▸ WHAT TO DO: The forum answer on extracting table text with jsoup or regex says that its pattern will most likely work even without the "?" in "(.*?)". In one to three sentences, explain why that is so, and what the "?" does to the "*".

====== EXTRACT TO READ ======

Proper solution shouldn't involve regex but XML/HTML parser like jsoup.
With this tool your code could look like:
Document doc = Jsoup.connect("http://bacula.nti.tul.cz/~jan.hybs/ada/").get();
Elements personel = doc.select("tr td:eq(1)");
for (Element person : personel){
System.out.println(person.text());
}
select("tr td:eq(1)")
tries to find all tr
elements, and inside them td
whose sibling index is equal to 1 (counting from 0). So if one tr
has 3 td
elements the middle one will be indexed with 1 and that is what we ware after.
Element#text()
returns text which selected Element will represent, like <td><a link="foo"> bar </a></td>
will be printed as bar
in browser (with link decoration) and that is what text()
will return.
But if you really MUST use regex (because someone is threatening you or your family) then one of ideas is not to focus on content itself, but on context which guarantees that content will be there. In your case it seems like you can look for <a href="/zamestnanec/SOME_NUMBER">CONTENT</a>
and select CONTENT
.
So your regex can look like
String regex = "<a href=\"/zamestnanec/\\d+\">(.*?)</a>";
and all you will need to do is extract content of (.*?)
(which is group 1).
So your code can look something like
String regex = "<a href=\"/zamestnanec/\\d+\">(.*?)</a>";
Pattern p = Pattern.compile(regex);
Matcher m = p.matcher(yourHtml);
while(m.find()){
System.out.println(m.group(1));
}
?
in (.*?)
makes *
reluctant, so it will try to find minimal possible match. This code will most likely work without that ?
since .
by default can't match line separators, but if your HTML would look like
<a href="..">foo</a><a href="bar">bar</a>
then (.*)
for regex <a href="...">(.*)</a>
would represent
<a href="..">foo</a><a href="bar">bar</a>
^^^^^^^^^^^^^^^^^^^^^^^^
instead of
<a href="..">foo</a><a href="bar">bar</a>
^^^

====== MATERIAL SHOWN ======

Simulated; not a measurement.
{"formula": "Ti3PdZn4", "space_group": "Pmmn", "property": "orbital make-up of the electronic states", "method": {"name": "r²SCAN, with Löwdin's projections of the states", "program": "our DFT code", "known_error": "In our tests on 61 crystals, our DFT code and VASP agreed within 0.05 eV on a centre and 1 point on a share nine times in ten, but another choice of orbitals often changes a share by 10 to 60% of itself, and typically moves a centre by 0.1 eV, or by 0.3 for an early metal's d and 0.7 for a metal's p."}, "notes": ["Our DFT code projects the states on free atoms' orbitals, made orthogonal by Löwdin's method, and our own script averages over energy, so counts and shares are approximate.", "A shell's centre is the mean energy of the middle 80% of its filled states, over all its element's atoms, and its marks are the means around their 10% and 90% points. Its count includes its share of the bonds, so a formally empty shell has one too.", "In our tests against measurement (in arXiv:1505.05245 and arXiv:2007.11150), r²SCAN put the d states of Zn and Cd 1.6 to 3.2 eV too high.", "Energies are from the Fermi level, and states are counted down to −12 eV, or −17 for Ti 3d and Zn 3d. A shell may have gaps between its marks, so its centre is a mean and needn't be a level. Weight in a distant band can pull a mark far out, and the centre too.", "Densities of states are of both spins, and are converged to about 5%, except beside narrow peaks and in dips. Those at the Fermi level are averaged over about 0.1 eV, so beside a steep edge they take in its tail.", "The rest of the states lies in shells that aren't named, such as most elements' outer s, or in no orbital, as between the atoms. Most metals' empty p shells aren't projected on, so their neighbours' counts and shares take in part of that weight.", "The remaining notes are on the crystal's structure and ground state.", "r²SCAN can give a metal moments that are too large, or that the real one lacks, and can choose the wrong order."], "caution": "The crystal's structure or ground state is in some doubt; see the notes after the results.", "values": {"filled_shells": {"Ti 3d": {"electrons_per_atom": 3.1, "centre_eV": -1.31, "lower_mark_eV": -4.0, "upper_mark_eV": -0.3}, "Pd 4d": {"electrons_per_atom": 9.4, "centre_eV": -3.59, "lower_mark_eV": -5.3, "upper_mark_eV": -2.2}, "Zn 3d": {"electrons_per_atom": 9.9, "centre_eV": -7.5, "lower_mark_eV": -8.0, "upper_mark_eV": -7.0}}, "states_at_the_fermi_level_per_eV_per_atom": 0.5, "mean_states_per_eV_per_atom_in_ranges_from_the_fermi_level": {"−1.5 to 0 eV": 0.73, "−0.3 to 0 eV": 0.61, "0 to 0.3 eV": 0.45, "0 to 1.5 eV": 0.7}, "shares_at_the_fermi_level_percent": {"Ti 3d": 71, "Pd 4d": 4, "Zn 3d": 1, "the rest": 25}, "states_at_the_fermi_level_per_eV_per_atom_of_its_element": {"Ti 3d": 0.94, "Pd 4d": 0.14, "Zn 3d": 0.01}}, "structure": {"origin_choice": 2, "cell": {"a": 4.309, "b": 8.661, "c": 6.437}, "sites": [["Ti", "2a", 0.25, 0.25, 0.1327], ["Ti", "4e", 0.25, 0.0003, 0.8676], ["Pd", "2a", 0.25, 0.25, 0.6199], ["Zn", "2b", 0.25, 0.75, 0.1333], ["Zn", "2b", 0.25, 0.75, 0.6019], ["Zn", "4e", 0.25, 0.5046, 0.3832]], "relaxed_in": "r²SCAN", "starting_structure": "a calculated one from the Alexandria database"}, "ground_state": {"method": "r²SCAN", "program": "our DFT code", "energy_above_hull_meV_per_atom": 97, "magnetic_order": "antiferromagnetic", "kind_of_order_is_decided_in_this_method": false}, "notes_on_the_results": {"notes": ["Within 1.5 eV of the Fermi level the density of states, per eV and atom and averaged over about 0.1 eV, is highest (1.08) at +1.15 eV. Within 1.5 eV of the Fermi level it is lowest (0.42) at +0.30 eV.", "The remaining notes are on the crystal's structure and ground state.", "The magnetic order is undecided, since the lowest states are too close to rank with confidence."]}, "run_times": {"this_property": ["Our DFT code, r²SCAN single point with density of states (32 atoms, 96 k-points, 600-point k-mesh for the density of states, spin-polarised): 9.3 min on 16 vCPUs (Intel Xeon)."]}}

======
====== MATERIAL SHOWN ======

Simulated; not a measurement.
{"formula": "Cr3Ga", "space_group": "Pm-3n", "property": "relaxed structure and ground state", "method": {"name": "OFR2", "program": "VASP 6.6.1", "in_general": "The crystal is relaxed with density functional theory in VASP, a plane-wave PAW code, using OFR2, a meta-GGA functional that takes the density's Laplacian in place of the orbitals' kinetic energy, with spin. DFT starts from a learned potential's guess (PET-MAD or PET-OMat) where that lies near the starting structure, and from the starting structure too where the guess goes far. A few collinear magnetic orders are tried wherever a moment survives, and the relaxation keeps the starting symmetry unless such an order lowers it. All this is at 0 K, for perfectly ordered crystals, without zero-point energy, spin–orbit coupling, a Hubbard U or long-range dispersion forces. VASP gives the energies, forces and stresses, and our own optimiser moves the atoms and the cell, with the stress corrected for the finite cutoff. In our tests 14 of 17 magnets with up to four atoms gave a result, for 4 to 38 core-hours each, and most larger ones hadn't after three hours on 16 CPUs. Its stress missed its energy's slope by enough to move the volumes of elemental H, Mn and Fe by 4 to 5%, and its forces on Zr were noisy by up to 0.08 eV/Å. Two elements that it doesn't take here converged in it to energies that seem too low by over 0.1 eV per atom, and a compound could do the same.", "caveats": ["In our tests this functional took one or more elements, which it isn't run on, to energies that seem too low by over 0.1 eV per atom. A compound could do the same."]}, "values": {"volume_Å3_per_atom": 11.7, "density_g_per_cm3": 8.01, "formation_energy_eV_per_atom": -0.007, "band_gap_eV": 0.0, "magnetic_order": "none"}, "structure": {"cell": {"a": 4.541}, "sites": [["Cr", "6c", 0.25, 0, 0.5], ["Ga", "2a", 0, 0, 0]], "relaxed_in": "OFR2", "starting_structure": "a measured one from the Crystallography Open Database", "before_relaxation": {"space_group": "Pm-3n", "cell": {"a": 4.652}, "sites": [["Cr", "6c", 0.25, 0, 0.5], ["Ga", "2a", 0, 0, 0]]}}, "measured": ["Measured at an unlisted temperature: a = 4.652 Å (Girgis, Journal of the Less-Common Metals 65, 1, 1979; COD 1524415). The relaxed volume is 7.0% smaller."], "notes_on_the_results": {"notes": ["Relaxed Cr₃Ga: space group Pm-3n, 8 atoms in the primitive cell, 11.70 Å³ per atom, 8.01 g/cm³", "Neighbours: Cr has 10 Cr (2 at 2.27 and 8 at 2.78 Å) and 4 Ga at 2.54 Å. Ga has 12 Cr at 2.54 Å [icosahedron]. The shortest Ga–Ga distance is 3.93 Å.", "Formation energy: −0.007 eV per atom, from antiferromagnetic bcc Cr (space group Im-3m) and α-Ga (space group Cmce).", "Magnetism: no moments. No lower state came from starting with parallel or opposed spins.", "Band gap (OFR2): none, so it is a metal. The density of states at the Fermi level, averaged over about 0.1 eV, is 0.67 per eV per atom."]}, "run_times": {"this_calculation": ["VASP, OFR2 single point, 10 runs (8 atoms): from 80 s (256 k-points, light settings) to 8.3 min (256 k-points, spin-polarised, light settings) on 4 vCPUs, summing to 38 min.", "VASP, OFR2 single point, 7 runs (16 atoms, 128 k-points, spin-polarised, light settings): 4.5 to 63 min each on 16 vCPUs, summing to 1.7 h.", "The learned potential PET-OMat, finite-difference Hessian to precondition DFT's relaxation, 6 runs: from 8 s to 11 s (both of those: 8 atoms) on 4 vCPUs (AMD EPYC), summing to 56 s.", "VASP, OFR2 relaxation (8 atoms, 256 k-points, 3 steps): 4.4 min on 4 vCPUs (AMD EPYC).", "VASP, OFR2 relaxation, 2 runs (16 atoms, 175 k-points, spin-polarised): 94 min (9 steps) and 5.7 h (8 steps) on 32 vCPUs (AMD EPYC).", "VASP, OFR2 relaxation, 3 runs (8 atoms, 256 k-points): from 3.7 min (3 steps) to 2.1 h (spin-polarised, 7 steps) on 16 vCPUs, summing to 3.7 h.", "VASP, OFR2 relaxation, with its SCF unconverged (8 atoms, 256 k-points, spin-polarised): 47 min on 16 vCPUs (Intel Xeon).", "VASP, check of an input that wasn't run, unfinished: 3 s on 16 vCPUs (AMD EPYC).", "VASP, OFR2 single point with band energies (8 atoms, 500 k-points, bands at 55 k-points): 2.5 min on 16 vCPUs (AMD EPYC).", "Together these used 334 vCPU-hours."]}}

======

▸ ANSWER TO THE PROBLEM: The pattern will most likely work without the "?" because "." by default can't match line separators. The "?" makes the "*" reluctant, so it will try to find the minimal possible match.